It also prompted Colorado to take a second look at the propriety of having those insurance dispensers in airports. Officials finally decided it might be better if a living person dealt with fliers desiring insurance to perhaps better judge whether, like Graham, they might have some nefarious motive in mind. So Colorado banned the machines, requiring instead a human sales crew. Over the next 25 years, all such machines went the way of the biplane and the zeppelin.
As you note, aviation insurance had been around almost from the time the Wright Brothers buzzed over that windswept beach in North Carolina. Lloyd’s of London started offering policies in 1911, but stopped the next year when crashes at an air show produced major losses Then, in 1919, Travelers began offering White Wings policies, the first death-and-disability policies offered specifically to passengers. The first such “Aero Ticket” reportedly was issued to President Woodrow Wilson — $5 for $5,000 of coverage. The next two went to the Wright Brothers.

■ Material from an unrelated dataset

Calculated properties

Formula & Theory & Remark & Work of separation W_sep [J m-2] & Work of adhesion (capped at twice the metal surface energy) [J m-2] & Angle of contact [°] \\
\hline
Pt(001) on a baddeleyite-type HfO₂(111) substrate & r2SCAN+rVV10 & this method failed a lab check: a work of adhesion's change between two substrates & 1.34 & 1.34 & 118 \\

{"compound": "amorphous SiO2 with 4.1 OH per 100 Å² of surface", "system": "(2,4-dimethylpentadienyl)(ethylcyclopentadienyl)ruthenium adsorbed on a full inhibitor layer of trimethoxy(propyl)silane (bound by Si(nPr)(OMe)3 + H* → SiC5H13O2* + CH4O; 2.8 per nm²), lateral cell area 1.45 nm², under 10 Pa of gas", "method": "transition-state theory on HSE06-D3(BJ)//r²SCAN+rVV10", "remark": "not checked against measurements; one patch of a glass that a learned potential made; the slab has a lower form; with estimated vibrations", "log10(θ) at adsorption-desorption equilibrium for the intact molecule, 250 °C, reactions ignored": -9.4}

For the next 25 years or so, the policies were sold by ticketing agencies, much like rent-a-car agencies always trying to convince you that you need extra insurance. But when passenger traffic started to soar after World War II, dozens of boarding passengers filling out policy information began to delay flights. Instead, the first coin-operated machine is believed to have coughed up its first policy on Oct. 4, 1946, at New York’s Central Air Terminal. A counter staffed with humans followed two years later. By 1963, travelers could buy $100,000 policies at most airports.
Yet already by then, such policies were going the way of the dodo for several reasons. For one thing, companies were finding it less and less profitable. To set up a machine or counter you have to pay the airport rental space. Even though the chances of having to pay claims is low, the rental fees often equaled or exceeded the premiums. Moreover, the big insurance companies were bidding up the rental fees to keep competitors out, according to a 1960 Senate report.

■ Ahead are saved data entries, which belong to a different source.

| Compound | Space group | System | Functional | Remark | Result | lab value |
|---|---|---|---|---|---|---|
| Mg2IrAg | P4/mmm, #123 | - | r2SCAN | - | V/N 16 Å³/atom | - |
| Mg2ZnAs2 | I41/acd, #142 | - | r2SCAN+rVV10 | - | magnetic moment per atom 0.0 μB per atom | - |
| NaTl2Cl3 | Cmmm, #65 | - | r2SCAN | - | V/N 29 Å³/atom | - |
| MnNi7 | Fm-3m, #225 | - | r2SCAN | - | density 8.92 g cm⁻³; energy above the lowest-energy combination of other phases 17 meV/atom; cohesive energy per atom 4.56 eV per atom; density of states at the Fermi level 0.92 per eV per atom | - |
| ZnBeTe2 | I-42d, #122 | - | G₀W₀@r2SCAN, before the exciton | - | calculated G0W0 band gap without excitonic effects 3.19 eV | - |
| MgSe | P63/mmc, #194 | - | r2SCAN+rVV10 | - | modulus of rigidity 44 GPa; elastic modulus 108 GPa | - |
| V4BP3 | P63/mmc, #194 | spin-orbit: if heavy | linear response in r2SCAN | - | EPC constant λ 0.29 | - |
| BaRh3Ga2 | P6/mmm, #191 | - | r2SCAN | - | V/N 18 Å³/atom | - |
| Cu3Ge | I4/mmm, #139 | - | PBEsol | - | density 8.94 g cm⁻³; energy above the lowest-energy combination of other phases 23 meV/atom; density of states at the Fermi level 0.27 per eV per atom | - |
| Gd3GaO6 | Cmc21, #36 | - | r2SCAN, quasi-harmonic to first order | - | direction-averaged linear expansion coefficient αL(300 K) computed with the r2SCAN functional 8.6 ×10⁻⁶ K⁻¹; linear thermal expansivity α averaged from 300 K to 1000 K using the r2SCAN meta-GGA 9.7 ×10⁻⁶ K⁻¹; thermodynamic Gruneisen parameter γth at T = 300 K from the r2SCAN meta-GGA 1.51; thermal pressure coefficient αK_T at 300 K calculated with r²SCAN 3.63 MPa/K | linear thermal expansion coefficient = 9.76 10⁻⁶/K (polycrystal, 298 to 1273 K, high-temperature X-ray diffraction) |
| Cs6Ta5ReOCl4F30(13-1) slab | P1, #1 | - | r2SCAN+rVV10 | - | surface energy σ 0.2 J/m2 | - |
| KPt2S3 | R-3m, #166 | - | r2SCAN+rVV10 | - | density 6.46 g cm⁻³; energy above the lowest-energy combination of other phases -33 meV/atom; cohesive energy per atom 4.51 eV per atom | KPt2S3 (phase not stated): density = 6.44 g/cm³ (288 K) |
| HfSnO4 | Cmmm, #65 | temperature: 300, grain: 20 | Boltzmann equation in PET-MAD, on a structure that the potential relaxed and DFT didn't | - | κl,avg (grain size 20 nm, 300 K, MLIP-BTE) 9.61 W/(m·K) | - |
| Sr3Nb3Mo4S14F3 | P1, #1 | - | r2SCAN | - | V/N 20 Å³/atom | - |
| CaAl2C2 | I4/mmm, #139 | - | r2SCAN | - | magnetic moment per atom 0.0 μB per atom | - |
| Ta2CP(10-12) slab | P63/mmc, #194 | - | r2SCAN | - | surface energy σ 2.2 J/m2 | - |
| Li3BeGeP3 | Cm, #8 | - | r2SCAN | - | V/N 16 Å³/atom | - |
| YGe3 | Cmmm, #65 | - | r2SCAN, from the optical spectrum | - | Drude plasma frequency 5.03 eV | - |
| TlGdTi2O6(001) slab | Pmn21, #31 | - | r2SCAN | may be polar | surface energy σ 0.9 J/m2 | - |
| HgGeSe3 | C2221, #20 | wavelength: 470, thickness: 500, diameter: 20, bias: 1.2, gap: HSE06, bands: semilocal | a photodiode's simulation (drift-diffusion, with HSE06's gap and AMSET on r2SCAN's bands) | - | photodiode cut-off frequency 25.46 GHz; QE at 470 nm 100 %; bandwidth-efficiency product (BEP) 25.46 GHz; photocurrent density at saturation 4615.3 A/cm² | - |
| Zn2AsCl | I-42d, #122 | - | r2SCAN+rVV10 | - | V/N 23 Å³/atom | - |
| MoSI | F-43m, #216 | - | r2SCAN | - | bulk modulus B 49 GPa | - |
| AgBiTi2O6 | R3, #146 | - | r2SCAN | - | magnetic moment per atom 0.0 μB per atom | - |
| Ba5Bi6O18 | C2/m | - | r2SCAN | - | smallest principal plasma frequency ħω_p 2.60 eV; median-to-maximum ratio of the plasma frequencies along the three principal axes 0.98; solar-weighted absorptance of a planar surface 55 %; T_vis (daylight, 10 nm thick film) 88 %; localized surface plasmon resonance quality factor −ε1/ε2 at 633 nm 0.00; reflectivity at 633 nm 2 % | - |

At the same time, regulators saw that passengers were getting a raw deal on these policies that charged whopping fees for little risk so insurance companies were pressured to either cut prices or increase their payouts. In 1970, for example, New York required companies to cut prices by 60 percent or increase benefits by a similar amount. Companies at first pulled out but finally gave in. Still, income fell.
Then, of course, Diners Club came along in 1958, offering travel insurance to its cardholders. Now anyone with a credit card likely gets insurance simply by charging their tickets on that card.
Finally, passengers realized that the chances of meeting with disaster are next to nothing so they may as well flush that money out into the breeze during the flight. Now, most travelers simply want trip refund or cancellation insurance while the last vending machines may be collecting dust at the Smithsonian.
How much did Elvis Presley pay for Graceland?
Answer to Saturday’s trivia: After failing to become a professional golfer, James Wesley Voight changed his name and his profession. In music circles he became known as Chip Taylor, and in the early 1960s, he started writing hit after hit. Just a few of his well-known creations include “Wild Thing” (The Troggs), “Angel of the Morning” (Merilee Rush) and “Julie” (Bobby Fuller Four). Now 75, he is the younger brother of Oscar-winning actor Jon Voight and uncle of actress Angelina Jolie.